According to the passage about Duke and Bush's Baked Beans, what was the dog always trying to figure out how to steal and sell?

PASSAGE =>

========================

A few years ago, Bush’s Baked Beans ran an ad campaign about
Duke, the company owner’s dog, who was always trying to figure out how to steal
and sell the secret family recipe for Bush’s beans to some competing company.
Now, normally this would be a direct violation of the canine loyalty oath
agreement signed between dog and owner, and it really appears to be a scathing
indictment of doggie disloyalty, as well as a shocking exposé of canine
corruption and criminally conspiratorial conduct. I initially thought these ads
must have been made by cats in an attempt to discredit the famous loyalty
generally accredited to “man’s (alleged) best friend”. Oh, but there is
another, more shocking reason for this gross betrayal of trust by this Golden
Retriever of secret recipes.
Yes, the truth is that Duke Bush, the devoted dog of the
Bush’s Baked Beans business owner, did not really want to betray his owner, but
as a dog, his sense of smell is so keen and perceptive, and baked beans cause
such uncontrolled flatulence, that poor Duke was being continually assaulted
with stinky baked bean farts, truly a fate worse than death for someone with
canine aromatic sensitivity. It’s true that dogs generally enjoy the bouquet of
excrement, but that’s doggie doo doo, not human baked bean butt breath. Yes,
this was surely torture for our hairy hero, and most certainly he was driven to
this shameful and uncharacteristically dishonest and conspiratorial behavior
out of pure abject desperation due to the stinky scent assaults he was
constantly subjected to. What else could he do? He simply thought that by
selling the secret recipe to another food company, perhaps he could initiate
the collapse of the Bush’s Baked Beans empire, and somehow subsequently he
could be relieved of the endless exposure to the nauseating stench from baked
bean bottom burps being belched forth day and night.

========================

DATA LISTING =>
Within ML-r2SCAN+rVV10, the interface between Ir(111) and YOF(0001) (remark: this method failed a lab check) is found to have a work of separation (WoS) of 0.53 J/m2. Within ML-DFT-r2SCAN, a neutral Si vacancy in HfAuSi (Pnma, #62) (Si-rich chemical potentials) is found to have an E<sub>form</sub> of 1.41 eV. Within ML-DFT-r2SCAN, Ag<sub>3</sub>SiF<sub>7</sub> (P4/mbm, #127) is found to have a high-frequency dielectric constant ε<sub>∞</sub> of 2.75. The (1 0 0) surface plane of Ta<sub>2</sub>TeS<sub>3</sub> (P2<sub>1</sub>/m, #11) was studied in ML-DFT-r2SCAN, where its electron work function equals 5.28 eV. the Zn<sub>0.375</sub>Cd<sub>0.625</sub>S<sub>0.6875</sub>Te<sub>0.3125</sub>/CdMgS (87.5% Cd) interface, strained to CdS<sub>0.5625</sub>Se<sub>0.4375</sub> (110) was studied in ML-HSE06 + SOC (remark: this method failed a lab check), where its band offset VBM(Zn<sub>0.375</sub>Cd<sub>0.625</sub>S<sub>0.6875</sub>Te<sub>0.3125</sub>) − VBM(Cd<sub>0.875</sub>Mg<sub>0.125</sub>S) equals 0.87 eV. Within ML-r2SCAN with HSE06 band edges, the interface between Nb<sub>2</sub>Se and Si(110), with N segregation (remark: this method failed a lab check) is found to have an n-type Schottky barrier of 0.43 eV. The (3 3 1) surface plane of MnTaRu<sub>2</sub> (Fm-3m, #225) was studied in ML-DFT-PBEsol, where its electron work function equals 4.45 eV. Within an ML model of a learned potential, a-Ge<sub>41</sub>Te<sub>30</sub>S<sub>29</sub> is found to have a density ρ of 4.35 g cm⁻³.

According to ML-r2SCAN meta-GGA, RhTc2Pt4 (C2/m) has a reflectance at 633 nm of 74 %.

At the ML-r2SCAN meta-GGA level, Fe3Ni24IrPd3 (P-1, #2) shows a reflectance at 633 nm of 69 %.

According to ML-r2SCAN meta-GGA, TaAu6Zn5 (Cmmm, #65) has a reflectance at 633 nm of 66 %.

At the ML-r2SCAN meta-GGA level, Re3FeIr2 (R3) shows a reflectance at 633 nm of 62 %.

According to ML-r2SCAN meta-GGA, Sc2Ni12P7 (P-6) has a reflectance at 633 nm of 49 %.

According to ML-r2SCAN meta-GGA, HoHfNi4 (F-43m, #216) has a reflectance at 633 nm of 69 %.

At the ML-r2SCAN meta-GGA level, PtAuB2 (Pmmn, #59) shows a reflectance at 633 nm of 47 %.

At the ML-r2SCAN meta-GGA level, YSc2Zn2Fe2Sn (P4/mmm, #123) shows a reflectance at 633 nm of 50 %.

At the ML-r2SCAN meta-GGA level, Pr3Zn2Ge2 (C2/m, #12) shows a reflectance at 633 nm of 47 %.

At the ML-r2SCAN meta-GGA level, Sc8Au2C3Sn3 (P-3m1, #164) shows a reflectance at 633 nm of 51 %.

At the ML-r2SCAN meta-GGA level, ZrRhPt (P63/mmc, #194) shows a reflectance at 633 nm of 53 %.

At the ML-r2SCAN meta-GGA level, Sr2Au3LaSn4 (P-4m2, #115) shows a reflectance at 633 nm of 53 %.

ML estimates for materials that may not exist (not calculations).

crystal & symmetry & method & remark & estimated volumetric deformation potential of the energy gap [eV] \\
\hline
Ti8Mo8Se21S8O3 & Cc & ML-r2SCAN+rVV10 & - & 0.9 \\
MgNb2O(Sb4O13)(Sb2O7) & Pnma & ML-r2SCAN meta-GGA & - & -7.5 \\
Pb4O2SCl2 & C2/m & ML-r2SCAN+rVV10 & - & 3.2 \\
ScAlF6 & Fm-3m & ML-r2SCAN meta-GGA & - & -6.6 \\
Mg2CrTaO6 & P21/m & ML-r2SCAN+U & - & 1.2 \\
Ho6TeW2Se4S8 & P3m1 & ML-r2SCAN+rVV10 & 4f levels left out & 1.1 \\
Zn2WMoO6 & P21/c & ML-r2SCAN+U & - & 0.8 \\
Sc3Si2BO10 & P-1 & ML-r2SCAN meta-GGA & - & -3.5 \\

Properties predicted by machine learning for real and hypothetical materials (not first-principles results):

Task: estimate the ML-DFT-r2SCAN result for amorphous Si45Ir35Hf20 oxide (remark: a learned potential made the glass).
Answer: static dielectric constant 8

Task: estimate the ML-DFT-r2SCAN result for amorphous Ge63Y28Ta9 oxide (remark: a learned potential made the glass).
Answer: predicted gap with tail states 3.8 eV

Q: What does ML-r2SCAN+rVV10 with HSE06 band edges give for AlInP₂(100) [zincblende (110)] with a FeSi(100) overlayer?
A: The valence offset (film less substrate) is 0.3 eV.

Q: What does ML-DFT-r2SCAN give for AuTiTaO₆ (P4₂nm)?
A: The static dielectric constant is 48.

Estimates, from a fitted model

compound | ML-estimated band gap [eV]
Rb2Y6O13: 4.18
Na2La2SnS6: 2.51
Rb3Er3SiO8: 5.37
In0.89Ga0.11P: 1.50
Ce9Ge6Bi2S24I9: 1.90
KNa2P: 1.37
Cd13Si4Ag2Se22: 1.92
Br6Cs2KTl: 2.22
CsZn0.08W1.92O6: 3.19
Al0.7B0.3As: 1.83
ZnS0.76Se0.24: 3.25
LiV2FeO7: 1.75
Be0.2Cd0.8S (F-43m): 2.84
RbInSe3: 2.00
Cu2.55Cd0.45LiSn2O6: 2.03
Cs3ErBr6: 5.43
Na2ZnSnTe4: 1.01
MgBi2Te6: 0.33
In1.94Zn0.06O3: 3.53
Tl2ReCl6: 2.08
Br9Cr2Ga: 2.11
In0.72Ga0.28P: 1.68
Cs2Gd2Ho4Ge3O16: 4.97
RbAlSnS4: 3.00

Hi all, just a reminder that the ML-estimated bulk modulus of Ga4Re5 is 326 GPa.

Hi all, just a reminder that the ML-estimated bulk modulus of F3LiZn is 64 GPa.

Machine-learning estimates for real and hypothetical materials (not first-principles results)

At the ML-r²SCAN level, the (110) surface of orthorhombic perovskite LaTiO2N (Imma) (from the bulk band edges) shows an ionisation energy of 4.73 eV.
According to ML-r²SCAN, the (110) surface of HfIrSb (F-43m) (from the bulk band edges) has an ionisation energy of 4.29 eV.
Ba3Ga2Te6 (C2/c, monoclinic) by ML-r2SCAN+rVV10 → hole mass 0.73 m_e
TaVW4 (P4/mmm, tetragonal) by ML-DFT (r2SCAN) → bulk modulus 280 GPa
CaPd6Au2 (P42/mnm, tetragonal), (110) facet by ML-RPBE → adsorption energy of OOH by RPBE 3.25 eV
Ti3O4 (Cmmm, orthorhombic), (201) facet by ML-RPBE → adsorption energy of N by RPBE -0.26 eV
NaLiCuAsS4 (I-4) by ML-DD-r2SCANH with spin-orbit coupling → predicted band gap 2.69 eV
Ge8Te7Se (R3m), Te and Ge on each other's sites, charge: 0 by ML-DFT (r2SCAN) → energy to exchange two nearby atoms 1.00 eV
SrLa4CdO8 (P-1) by ML-HSE06 with spin-orbit coupling where it matters, over all directions → mean electron effective mass 0.61 m_e
Nb3Se4 on SiGe(110) by ML-r2SCAN with HSE06 band edges (remark: this method failed a lab check) → electron barrier 0.58 eV
HoHg(110) [Pm-3m] on ScNbO4(010) [P2/c] by ML-r2SCAN+rVV10 (remark: this method failed a lab check) → work of separation 1.82 J/m²
Ac3SiS2 (C2/c, monoclinic), (131) facet by ML-DFT (r2SCAN) → work function 2.43 eV
Ca2SiO4 (P321, trigonal), temperature: 300 by ML-r2SCAN+rVV10 → mean lattice thermal conductivity with one isotope of each element at 300 K by the Boltzmann equation in r2SCAN 2.51 W/(m K)
SrBe4O5 (P21/c, monoclinic), point defect Be_i by ML-hybrid DFT (HSE06) (remark: further charges may be stable) → transition level above valence band (+1/0) 5.39 eV
TiO2/CaO-doped SiO2 glass (8 mol% TiO2 and 6 mol% CaO) by ML-r2SCAN+rVV10 (remark: a learned potential made the glass) → Young's modulus 63 GPa
Ca8Y3ScNb3VO24 (P21/c, monoclinic), (001) facet, from the bulk band edges by ML-hybrid DFT (HSE06) → ionization energy 6.21 eV
La2MgNi4As3 (P-4m2, tetragonal) by ML-DFT (r2SCAN) → shear modulus 51 GPa
Ba2Na5Ce2CuF19 (P-1, triclinic) by ML-DFT (r2SCAN) → formation energy -3.50 eV/atom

========================

RESULT FOR THIS TASK =>
The secret family recipe for Bush's beans.